» **Activity**:
Copy the entries exactly, through the "Hf5Te4 (I4/m), relaxed" line.

» **Dataset records**:

Relaxed structures: Hf5Te4

Films of Hf5Te4 with (001) faces were cut to different thicknesses. Each has the bulk's composition, and bare surfaces. The in-plane lattice was held at the bulk's, and all atoms relaxed.

Hf5Te4 (I4/m), relaxed in PBE (VASP):
{"group": "I4/m", "cell": {"a": 10.757, "c": 3.781}, "sites": [["Hf", "2a", 0, 0, 0], ["Hf", "8h", 0.1315, 0.1893, 0.5], ["Te", "8h", 0.0517, 0.7143, 0]]}

The (001) surface of Hf5Te4 (I4/m), 3.8 Å film, relaxed in PBE (VASP):
18
Lattice="10.757 0 0 0 10.757 0 0 0 14.8909" pbc="T T F"
Te 6.624 2.296 5.846
Te 2.296 4.133 5.846
Te 8.461 6.624 5.846
Te 4.133 8.461 5.846
Hf 5.379 5.379 5.874
Hf 8.65 0.901 7.414
Hf 0.901 2.108 7.414
Hf 9.856 8.65 7.414
Hf 2.108 9.856 7.414
Hf 4.477 3.271 7.477
Hf 7.486 4.477 7.477
Hf 3.271 6.28 7.477
Hf 6.28 7.486 7.477
Hf 0 0 9.016
Te 3.082 1.246 9.045
Te 9.511 3.082 9.045
Te 1.246 7.675 9.045
Te 7.675 9.511 9.045

The (001) surface of Hf5Te4 (I4/m), 5.7 Å film, relaxed in PBE (VASP):
27
Lattice="10.757 0 0 0 10.757 0 0 0 16.7818" pbc="T T F"
Te 6.229 2.653 6.239
Te 2.653 4.528 6.239
Te 8.104 6.229 6.239
Te 4.528 8.104 6.239
Hf 5.379 5.379 6.828
Hf 8.788 1.525 6.93
Hf 1.525 1.969 6.93
Hf 9.233 8.788 6.93
Hf 1.969 9.233 6.93
Hf 0 0 8.391
Te 3.561 0.37 8.391
Hf 4.109 3.143 8.391
Te 10.387 3.561 8.391
Hf 7.614 4.109 8.391
Hf 3.143 6.648 8.391
Te 0.37 7.196 8.391
Hf 6.648 7.614 8.391
Te 7.196 10.387 8.391
Hf 8.788 1.525 9.852
Hf 1.525 1.969 9.852
Hf 9.233 8.788 9.852
Hf 1.969 9.233 9.852
Hf 5.379 5.379 9.954
Te 6.229 2.653 10.542
Te 2.653 4.528 10.542
Te 8.104 6.229 10.542
Te 4.528 8.104 10.542

The (001) surface of Hf5Te4 (I4/m), 7.6 Å film, relaxed in PBE (VASP):
36
Lattice="10.757 0 0 0 10.757 0 0 0 18.6726" pbc="T T F"
Te 6.222 2.55 6.152
Te 2.55 4.535 6.152
Te 8.207 6.222 6.152
Te 4.535 8.207 6.152
Hf 8.916 1.233 6.578
Hf 1.233 1.841 6.578
Hf 5.379 5.379 6.601
Hf 9.524 8.916 6.578
Hf 1.841 9.524 6.578
Hf 3.95 3.276 8.336
Hf 7.481 3.95 8.336
Hf 3.276 6.807 8.336
Hf 6.807 7.481 8.336
Te 3.058 0.554 8.461
Te 10.203 3.058 8.461
Te 0.554 7.699 8.461
Te 7.699 10.203 8.461
Hf 0 0 8.711
Hf 5.379 5.379 9.962
Te 5.932 2.32 10.212
Te 2.32 4.825 10.212
Te 8.437 5.932 10.212
Te 4.825 8.437 10.212
Hf 8.655 1.429 10.336
Hf 1.429 2.102 10.336
Hf 9.328 8.655 10.336
Hf 2.102 9.328 10.336
Hf 0 0 12.071
Hf 4.145 3.538 12.095
Hf 7.219 4.145 12.095
Hf 3.538 6.612 12.095
Hf 6.612 7.219 12.095
Te 2.829 0.843 12.521
Te 9.914 2.829 12.521
Te 0.843 7.928 12.521
Te 7.928 9.914 12.521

» **Task solution**:
Relaxed structures: Hf5Te4

Films of Hf5Te4 with (001) faces were cut to different thicknesses. Each has the bulk's composition, and bare surfaces. The in-plane lattice was held at the bulk's, and all atoms relaxed.

Hf5Te4 (I4/m), relaxed in PBE (VASP):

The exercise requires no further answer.